Detroit Free Press (Michigan)
September 5, 2010 Sunday
Regional leaders opt for suspense in their summer reading
What do Dave Bing, Rod Alberts and L. Brooks Patterson have in common?
Besides dealing with tough challenges in their day jobs -- all reached for James Patterson suspense novels to escape over the summer.
With the Labor Day weekend winding down, I thought it was a good time to query some folks to see what they read for pleasure. James Patterson struck a chord.
"For leisure reading, I'm a simple guy. I like James Patterson quick reads. Alex Cross character, suspense-type things, must be alter ego," said Alberts, executive director of the Detroit Auto Dealers Association.
With little free time, Detroit Mayor Dave Bing squeezed in James Patterson's "Run For Your Life."
"It's an escape; fast read; big print," echoed Oakland County Executive Patterson of novelist Patterson's "Alex Cross" title.
Patterson was also riveted by "Courage and Consequence: My Life as a Conservative in the Fight" by Karl Rove. "He is the architect of conservatism in America today," said Patterson, a Republican.
Lansing Mayor Virg Bernero, the Democrat running for governor, isn't exactly reading light material. A spokesman said he's rereading "Manufacturing A Better Future For America" by Clyde Prestowitz and other writers.

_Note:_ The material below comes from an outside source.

Calculated properties

Within r2SCAN meta-GGA, orthorhombic SnAuSb2 (Cmmm) (under 0.5 GPa pressure) (remark: without LO-TO splitting) is found to have an ω_max(Γ) of 132 1/cm. tetragonal ordered Cd0.5Hg0.5Se (P4/mmm) was studied in DFT (PBEsol), where its volume equals 22.5 Å3/atom. rhombohedral WV6O12 (R-3) was studied in DFT (PBEsol), where its wavenumber of the lowest-lying optical phonon at the Brillouin zone centre (negative if imaginary) equals 120.2 1/cm. hexagonal SnInHf4N2 (P-6m2) was studied in BEEF-vdW, where its E_f equals -0.96 eV/atom. Within DFT (PBEsol), tetragonal NbZrSb (I4/mmm) (ε_biax = -2% in the (100) plane) (remark: without LO-TO splitting) is found to have an ω_max(Γ) of 250 1/cm. Within DFT (PBEsol), rhombohedral RaLi4Sb2 (R-3m) (ε_biax = -1% in the (0001) plane) is found to have a volume of 24.4 Å3/atom. Within HSE06 hybrid DFT, tetragonal ZnAg2Pt2 (I4/mmm) is found to have a calculated band gap of 0.00 eV. Within r2SCAN meta-GGA, HfZr5Rh4Cu2 (I4mm) (+1.5% biaxial strain in the (110) plane) is found to have a wavenumber of the lowest-lying optical phonon at the Brillouin zone centre (negative if imaginary) of 27.71 1/cm. Within r2SCAN meta-GGA, rhombohedral InSn2N (R3m) is found to have an average DOS within approximately ±0.2 eV of the Fermi level of 0.355 states/eV per atom and an average vF of 8.640 10⁵ m/s. Within optB86b-vdW, rhombohedral ZnPtSr2 (R3m) is found to have an E_f of -0.59 eV/atom. Within DFT-LDA, monoclinic VZrTa10 (C2/m) is found to have an average DOS within approximately ±0.4 eV of the Fermi level of 1.457 states/eV per atom. Within AM05, trigonal ordered Na0.5Li0.5BeAs (P-3m1) is found to have a GH of 35.67 GPa, a VRH Young's modulus of 85.06 GPa, a C11 of 171.5 GPa, a C12 of 39.49 GPa and a C13 of 13.71 GPa. Within AK13, Cd6Te5Se (Cm) (+2.25% biaxial strain in the (010) plane) is found to have a calculated band gap of 1.52 eV. layered perovskite distrontium titanate was studied in r2SCAN+D3(BJ)-ATM, where its ω_max(Γ) of the simulation cell equals 831.4 1/cm. Within PET-OMat-S (machine-learned potential), rhombohedral PbSi8C (R3m) is found to have a wavenumber of the lowest-lying optical phonon at the Brillouin zone centre (negative if imaginary) of 41.20 1/cm. rhombohedral SnGe2Sb2Te6 (R3m) was studied in HSE06 hybrid DFT, where its calculated band gap equals 0.00 eV. Within DFT (PBEsol), monoclinic ordered RaSr0.5Ca0.5Br4 (C2/m) is found to have an E_f of -2.26 eV/atom. fluorite-type SiO2 (Fm-3m) was studied in HSE06+BSE, where its index of refraction at 589 nm (excitons included) equals 2.066. When SiO2 (amorphous) is measured, the refractive index is 1.458 (fibre core). Within HSEsol, orthorhombic SnAg3Ba (Fmm2) is found to have an average DOS within approximately ±0.4 eV of the Fermi level of 0.328 states/eV per atom. baddeleyite-type titanium(IV) oxide was studied in PET-MAD-S 1.6 (machine-learned potential), where its wavenumber of the lowest-lying optical phonon at the Brillouin zone centre (negative if imaginary) equals 117.4 1/cm. Within rVV10, trigonal Zr2TiS3Se3 (P3m1) (remark: doubtful: the gap is so narrow that the bands may be inverted) is found to have a reciprocal of the direction-averaged inverse hole effective mass of 0.178 m₀. orthorhombic ordered Mg0.875Hg0.125O (Cmmm) was studied in r2SCAN meta-GGA, where its reciprocal of the direction-averaged inverse hole effective mass equals 1.373 m₀. Within TM, cubic AuCa2Si (Fm-3m) is found to have an average DOS within approximately ±0.2 eV of the Fermi level of 0.472 states/eV per atom and an average vF of 5.988 10⁵ m/s. Within BEEF-vdW, 1T-niobium(IV) telluride (P-3m1) is found to have an average DOS within approximately ±0.2 eV of the Fermi level of 0.714 states/eV per atom and an average vF of 4.062 10⁵ m/s.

Gov. Jennifer Granholm was riveted by the novel "Freedom" by Jonathan Franzen, which portrays a family of urban homesteaders in St. Paul, Minn. who go to the nation's capital. (Maybe she's looking to the future?)
"Franzen is a colorful, exquisite writer," she said.
"The Conscience of a Liberal" by Paul Krugman was another she found insightful.
"He makes a cogent case for expansive economic policies -- a compelling case for more intervention to create jobs, not less," she added.
She found suspense in "The Girl with the Dragon Tattoo" by Stieg Larsson.
Others liked Larsson's suspense crime novels.
"I devoured Stieg Larsson's books -- 'The Girl with the Dragon Tattoo' and 'The Girl Who Played with Fire.' The story line is gripping, the characters are unique, and the story has lots of twists and turns," said Beth Chappell, president and CEO of the Detroit Economic Club.
Robert Bobb, emergency financial manager of Detroit Public Schools, looked for inspiration and insight into race relations: "The Global Achievement Gap" by Tony Wagner; "The New Jim Crow" by Michelle Alexander, and "Sixty Feet, Six Inches" by baseball hall of famers Bob Gibson and Reggie Jackson, which talks about America's favorite pastime.
It was all business for Sandy Baruah, president and CEO of the Detroit Regional Chamber: "The End of the Free Market: Who Wins the War Between States and Corporations" by Ian Bremmer.
Dave Hunke, former Detroit Free Press publisher and now president and publisher of USA Today, was captivated by "Island Beneath the Sea" by Isabel Allende.
"It's a tough journey. Need I say more?" said Hunke of the novel that deals with an orphaned slave who makes the journey from pre-revolutionary Haiti to New Orleans in her quest for freedom.
Finally, showing reading is a family affair, Barack Obama was spotted in a bookstore on Martha's Vineyard, Mass., picking up "Freedom" for himself and "The Red Pony" by John Steinbeck for his daughters.